[Passage provided — start]
Here is another page in my attempt to record what I have learned from a semester and a half of playing around with standards-based grading in my 9th-grade history class, this one focused on how standards change the nitty-gritty of my grading practices. You can see what I’ve already said on the matter here, here, and here.
Like many high school teachers, I teach in a setting that requires a hybrid between a standards-based approach and a calculated letter grade. My school reports progress on standards but also a letter grade for each quarter. Moving between the two makes things more complicated and requires some careful thought. Here is my list of things that proved unexpectedly challenging in this process, along with where I’ve come out on them for now. I’m not sure I’ve answered any of these questions to my complete satisfaction yet, but that’s part of what makes this all so interesting.
How much granularity is there in the scale?
I found myself, in my test run last term, moving between three-point and four-point scales (the reason I did this had to do with the technical set up of my grading program, not a deliberate choice, but the results were interesting to me). In theory, three points–“yes,” “no,” and “not quite”–would seem to be plenty for many tasks, but in practice, I really felt the difference between three and four. The shorter the scale, the less nuance one can communicate to the student. This matters. Imagine playing a game of blind man’s buff in which your friends just said, “warm,” “warm,” “warm” over and over. You’d get sick of it pretty soon. Add “warmer” and “cooler” to the mix, and the game becomes playable. We sometimes talk about these small grading steps as hedging our bets or even pandering to students–I’ve been having this discussion a lot lately with regard to whether a B+ conveys any useful information that a B does not–but, if our goal is to make grading more precise and to communicate as clearly as possible, then maybe the question should be turned around: is there a good reason to limit the tools we have?
[Passage provided — finish]
:: What needs to be done ::
According to the post on standards-based grading, what does the author's school report for each quarter in addition to progress on standards?
[Supplied information — start]
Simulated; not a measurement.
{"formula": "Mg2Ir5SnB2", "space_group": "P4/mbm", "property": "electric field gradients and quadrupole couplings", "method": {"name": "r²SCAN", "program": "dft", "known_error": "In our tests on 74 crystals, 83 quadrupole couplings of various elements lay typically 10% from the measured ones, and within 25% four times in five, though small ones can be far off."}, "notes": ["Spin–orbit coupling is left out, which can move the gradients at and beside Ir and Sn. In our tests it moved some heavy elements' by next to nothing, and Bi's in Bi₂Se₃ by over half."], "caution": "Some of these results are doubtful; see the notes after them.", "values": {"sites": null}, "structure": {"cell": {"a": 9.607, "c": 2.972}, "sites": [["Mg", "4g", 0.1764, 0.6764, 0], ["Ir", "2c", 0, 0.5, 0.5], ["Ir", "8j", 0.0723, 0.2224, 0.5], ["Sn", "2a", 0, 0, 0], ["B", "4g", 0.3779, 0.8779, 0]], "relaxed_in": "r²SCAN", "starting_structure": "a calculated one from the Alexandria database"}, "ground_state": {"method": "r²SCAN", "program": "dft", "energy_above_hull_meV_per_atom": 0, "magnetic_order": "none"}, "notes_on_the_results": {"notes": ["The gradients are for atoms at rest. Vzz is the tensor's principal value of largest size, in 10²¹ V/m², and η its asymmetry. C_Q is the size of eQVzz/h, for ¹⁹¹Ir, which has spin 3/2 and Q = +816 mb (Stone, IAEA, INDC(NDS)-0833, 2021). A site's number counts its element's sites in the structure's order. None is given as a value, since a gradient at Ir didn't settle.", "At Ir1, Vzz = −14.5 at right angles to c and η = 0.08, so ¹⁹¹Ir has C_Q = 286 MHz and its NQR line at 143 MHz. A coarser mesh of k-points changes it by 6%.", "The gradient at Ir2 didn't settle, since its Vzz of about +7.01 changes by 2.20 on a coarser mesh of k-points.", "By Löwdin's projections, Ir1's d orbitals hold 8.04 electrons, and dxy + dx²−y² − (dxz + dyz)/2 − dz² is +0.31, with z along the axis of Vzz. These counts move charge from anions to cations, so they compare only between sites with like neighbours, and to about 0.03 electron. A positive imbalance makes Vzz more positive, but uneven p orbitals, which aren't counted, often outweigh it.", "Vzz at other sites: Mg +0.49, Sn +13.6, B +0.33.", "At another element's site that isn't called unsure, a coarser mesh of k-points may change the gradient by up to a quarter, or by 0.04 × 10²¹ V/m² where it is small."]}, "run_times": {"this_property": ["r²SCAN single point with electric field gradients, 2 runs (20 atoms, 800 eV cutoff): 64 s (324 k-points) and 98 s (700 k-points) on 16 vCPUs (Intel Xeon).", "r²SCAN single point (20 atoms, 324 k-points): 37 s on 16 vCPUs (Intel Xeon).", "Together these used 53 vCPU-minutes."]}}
[Supplied information — finish]
:: Task solution ::
A letter grade.